There are a variety of attack patterns on display in Cuphead. Some bosses will shoot projectiles and others will move around the screen trying to hit you. Bosses like the bee lady, Rumor Honeybottoms, will have mini bosses for phases and others like Beppi the Clown will summon basic enemies as part of the fight. There are attacks that chase you around, projectiles that spin in a loop de loop pattern or fall from the top of screens, and constant bullet spirals more commonly found in bullet hell games. Some bosses will even limit where you stand during the fight, be it from having moving platforms or by taking away the ground you stand on with thorns or spikes.

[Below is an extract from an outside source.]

First-principles data

[optB88-vdW//r²SCAN+rVV10] amorphous HfO2 with 6.7 OH per nm², reaction O-H* + Hf(NMe2)4 → O-Hf(NMe2)3* + HNMe2 (Hf(NMe2)4 = tetrakis(dimethylamido)hafnium) at a full inhibitor layer of pyrrole (bound by pyrrole + OH* → C4H4N* + H2O; 3.3 per nm²), 1.19 nm² cell (remark: not checked against measurements; an unconfirmed saddle; one patch of a glass that a learned potential made): transition-state energy relative to the separated reactants = -0.40 eV, E_a from the adsorbed state = 0.85 eV, transition-state destabilization by the inhibitor (positive if raised), inhibited minus uninhibited surface at their respective best sites = 1.62 eV
[rev-vdW-DF2//r²SCAN+rVV10] otherwise Cl-terminated Si(001)-(2×1) with rebonded SB steps, reaction Br* + H* → HBr(g) (recombinative desorption) at two neighbouring rebonded atoms at a step's foot (Si-Br and Si-H), 4.73 nm² supercell (remark: r2SCAN+rVV10 missed its lab check on barriers; the saddle may be that of another motion): E_a = 2.63 eV, E_b,rev referenced to the adsorbed products = 0.08 eV, maximum uphill energy along the full pathway through desorption, from any state to any later one = 3.14 eV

The best example of all these mechanics working together has to be the pirate boss, Captain Brineybeard. He is a pirate standing on top of his ship, meaning he has a smaller hitbox than most the other bosses because it is tucked away in the upper left corner. To hit him, you’ll either need to jump or stand still to aim diagonally, making it tougher to avoid any incoming attacks. Luckily, the first phase is pretty easy with only two attacks to worry about: a barrel that will move left or right across the screen and drop to the ground if you go under it and projectiles from an octopus that the Captain will shoot at you. If you stay on the move and hit the boss when you have a safe opening, this phase won’t take long.

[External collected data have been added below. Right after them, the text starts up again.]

Calculated properties

compound & space group & system & method & remark & result \\
\hline
SrBeSbH & P3m1 & substitutional As on the Sb site, 1 in 9 & HSE & doubtful: it includes the strain energy of another functional's geometry & substitution energy E$_{sub}$ -0.3 eV \\
Zr$_4$GeP$_2$ & P2$_1$/m & neutral antisite Zr on the Ge sublattice, 28-atom cell & r²SCAN & - & mean radial displacement of the defect's first coordination shell (positive outward) 0.080 angstrom; max. displacement of host atoms 0.152 angstrom \\
CdZnTe2 & P1 & Al substituting for Zn (site 1 of 3), 1 in 6 & GGA-PBEsol & doubtful & substitution energy E$_{sub}$ 0.9 eV \\
Ag$_7$Cu$_2$ & C2/m & neutral Ag-site vacancy (site 4 of 4), 27-atom cell & OFR2 & - & density of states within about 0.4 eV of the Fermi energy 0.269 states/eV per atom \\
ScCu$_4$In$_3$O$_8$ & P2/m & neutral In-site vacancy (site 2 of 3), 32-atom cell, from the pure elements & r²SCAN & - & energy of formation 6.4 eV \\
HfZrGa$_2$ & C2 & neutral interstitial O atom, 32-atom cell & r²SCAN+rVV10 & - & density of states within about 0.4 eV of the Fermi energy 0.451 states/eV per atom \\
(11$\bar{2}$0)-oriented Mg$_4$Pd$_3$Au surface & R$\bar{3}$m & 11.2 Å film & r²SCAN & - & average distance from each atom to its closest neighbor 2.693 angstrom; slab thickness d between the centres of the outermost atoms 9.216 angstrom; min. internuclear distance 2.616 angstrom \\
(110)-oriented SrSc$_4$Zn$_5$ surface & P4/mmm & 7.2 Å film & GGA-PBEsol & - & density of states within about 0.2 eV of the Fermi energy 0.925 states/eV per atom \\
Ag$_3$Te & Pm$\bar{3}$m & neutral Te-site vacancy, 32-atom cell & GGA-PBEsol & - & density of states within about 0.4 eV of the Fermi energy 0.265 states/eV per atom \\
(110)-oriented K$_2$PuCl$_6$ surface & C2/m & 11.7 Å film & r²SCAN & doubtful: the cells may be in different spin or electronic states, so their differences needn't come from the stated change & maximum spin magnetic moment on a single atom 4.332 Bohr magnetons \\
Hf$_3$N$_2$O$_3$ & Cm & substitutional Se on the N site (site 1 of 4), 1 in 8 & PET-OMat-S+D3(BJ) (machine-learned potential) & - & substitution energy E$_{sub}$ 3.4 eV \\
(101)-oriented Pd$_3$ZnIn$_2$ surface & P4/mmm & 12.0 Å film & r²SCAN & - & density of states within about 0.2 eV of the Fermi energy 0.357 states/eV per atom \\
(100)-oriented BaCaCdSb$_2$ surface & Cmc2$_1$ & 9.4 Å film & HSE12s & - & computed minimum direct band gap 1.146 eV \\
(100)-oriented KMnCl$_3$ surface & P4/mbm & 10.3 Å film & HSE & not the ground state & computed E$_g$ 4.1 eV \\
BaNiGe & Cmce & - & r²SCAN & - & lattice constant a 10.07 angstrom; b-axis length 7.745 angstrom; c-axis length 7.746 angstrom; density 5.907 g/cm3; average distance from each atom to its closest neighbor 2.633 angstrom; min. internuclear distance 2.270 angstrom \\
B3 ZnO & - & substitutional Fe on the Zn site, 1 in 16 & GGA-PBEsol & - & substitution energy E$_{sub}$ 1.3 eV \\
MnFeGa$_{12}$ & Amm2 & substitutional Al on the Ga site (next to 1 Fe and 10 Ga), 1 in 24 & HSE & doubtful: the cells may differ in a second way, such as a distortion that only some of them made, so their differences needn't come from the stated change & density of states within about 0.4 eV of the Fermi energy 0.219 states/eV per atom \\
ordered BeAl$_{0.5}$Ga$_{0.5}$SiN$_3$ & No. 1 & - & r²SCAN & - & enthalpy of formation -1.3 eV atom⁻¹ \\
NbIrCo$_2$ & P4/mmm & substitutional Fe on the Co site, 1 in 16 & GGA-PBEsol & - & substitution energy E$_{sub}$ 0.2 eV \\
LiH3NI & P21 & neutral H vacancy (site 1 of 3), 24-atom cell & r²SCAN+D3(BJ) & - & mean radial displacement of the defect's first coordination shell (positive outward) 0.016 angstrom; max. displacement of host atoms 1.035 angstrom \\
Cu$_4$ZnCdSn$_2$S$_8$ & C2 & - & PET-MAD-S 1.6 (machine-learned potential) & - & atomic volume 21 Å^3/atom \\
(110)-oriented B2 ScZn surface & Pm$\bar{3}$m & 14.0 Å film & r²SCAN+rVV10 & - & work function φ 4.0 eV \\
YFe$_4$Ge$_2$ & P4$_2$/mnm & - & PET-OMat-S (machine-learned potential) & - & atomic volume 14 Å^3/atom \\
(11$\bar{2}$0)-oriented LiAuH$_2$ surface & R$\bar{3}$m & 4.7 Å film & GGA-PBEsol & - & CBM depth below vacuum 3.5 eV \\
Pt2GaSi & P21/m & - & r²SCAN & - & lattice constant a 5.583 angstrom; b-axis length 3.541 angstrom; c-axis length 6.256 angstrom \\
Hf3C2Sn & P63/mmc & Bi substituting for Sn, 1 in 6 & r²SCAN+SOC & doubtful: it includes the strain energy of another functional's geometry & substitution energy E$_{sub}$ 0.9 eV \\
(100)-oriented VPd surface & Pnma & 4.6 Å film & HSE & doubtful: it includes the strain energy of another functional's geometry & γ$_{surf}$ 1.4 J/m^2 \\
(11$\bar{2}$0)-oriented AlB$_3$N$_4$ surface & R3m & 4.0 Å film & BEEF-vdW & - & CBM depth below vacuum 4.6 eV \\
InGa3PAs3 & R3m & (11-20) surface, 6.1 Å film & SOGGA & doubtful: it includes the strain energy of another functional's geometry & γ$_{surf}$ 0.7 J/m^2 \\
Cu$_2$ZrS$_3$ & - & neutral S-site vacancy (next to 2 Cu and 2 Zr) in a sheet, 36-atom cell & mTASK & doubtful & CBM depth below vacuum 4.0 eV \\
Sc$_6$Al$_2$O & Fm$\bar{3}$m & - & LDA & - & density of states within about 0.4 eV of the Fermi energy 0.960 states/eV per atom \\
Nb$_3$WV$_2$C$_6$ & Pm & neutral Nb-site vacancy (site 2 of 3), 24-atom cell & r²SCAN+D3(BJ)+SOC & - & density of states within about 0.4 eV of the Fermi energy 0.367 states/eV per atom \\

Phase two, however, gets trickier by limiting the players ability to avoid attacks and giving them shorter safe windows to aim and shoot. Along with the attacks from phase one, Captain Brineybeard will now summon other enemies by whistling. There is a shark that will come from the left side of the screen and take up most of the space the player has to maneuver in, a squid that will pop out in the middle background and splash ink to darken the visibility of the screen unless the player kills it quick enough, and a dogfish that will jump out of the water on the right side and slide across the ground in a set number and distance. These force the player to play within momentary limitations; be it smaller space to stand in, harder to see attacks, or just by making them decide whether it is better to jump at possible inopportune times or focus on hitting the enemies instead of the boss.

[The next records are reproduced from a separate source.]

Calculated properties

Formula & Symmetry & Theory & K$_{0}$ [GPa] & experiment \\
\hline
GeS$_{2}$-II & - & PBEsol & 21 & GeS2 (amorphous): bulk modulus 13.5 GPa \\
ordered CuIn$_{0.5}$Al$_{0.5}$S$_{2}$ & I-4 & r²SCAN & 78 & - \\
ordered Zr$_{0.75}$Ti$_{0.25}$N & R-3m & r²SCAN & 266 & - \\
CaGaN & P4/nmm & r²SCAN & 84 & - \\
Sr$_{3}$FeTiO$_{7}$ & Aea2 & r2SCAN+U & 143 & - \\
Sr4CdO5 & I4/m & r²SCAN & 100 & - \\
V3Si2O8 & P21/c & r2SCAN+U+rVV10 & 137 & - \\
BaAu2O4 & I41/a & r2SCAN+U & 104 & - \\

Phase three is just phase one and two but with the Captain’s ship now joining the fight by spitting cannonballs across the ground, telegraphed by an obvious chewing animation. However, phase four changes everything by having the ship throw the Captain overboard. Now the ship’s mouth is the hitbox and all that remains of the familiar patterns of phases one through three is the barrel still moving and dropping when you are under it. The boss has two new attacks you must learn. The first being fireballs it’ll spit in a devilish loop de loop pattern that I never really got a perfect grasp on. And second is a giant pink laser that you’ll either need to duck under, which means you won’t be able to move safely if the barrel moves above you, or continuously parry the laser, a far more tricky task, but one that grants more movement options.

This boss is challenging, but when I finished the game, it was my clear favorite. It’s so finely crafted to keep the player constantly on the move while the attack patterns work so well at stacking on top of each other. This limits the player in interesting ways and gives them a lot to focus on and juggle during the fight. All the bosses in Cuphead are frantic and fast-paced, but Captain Brineybeard’s fight seems the most kinetic. I lost a lot during the fight but i was never frustrated at the game. I was only ever frustrated with myself. I knew all the patterns and how to avoid them, but executing that knowledge was the tricky part. This boss works well as an example of the entirely of Cuphead itself. It’s frantic and challenging, but completely fair. The attacks all have patterns and tells, but it’s up to the player to read and avoid them.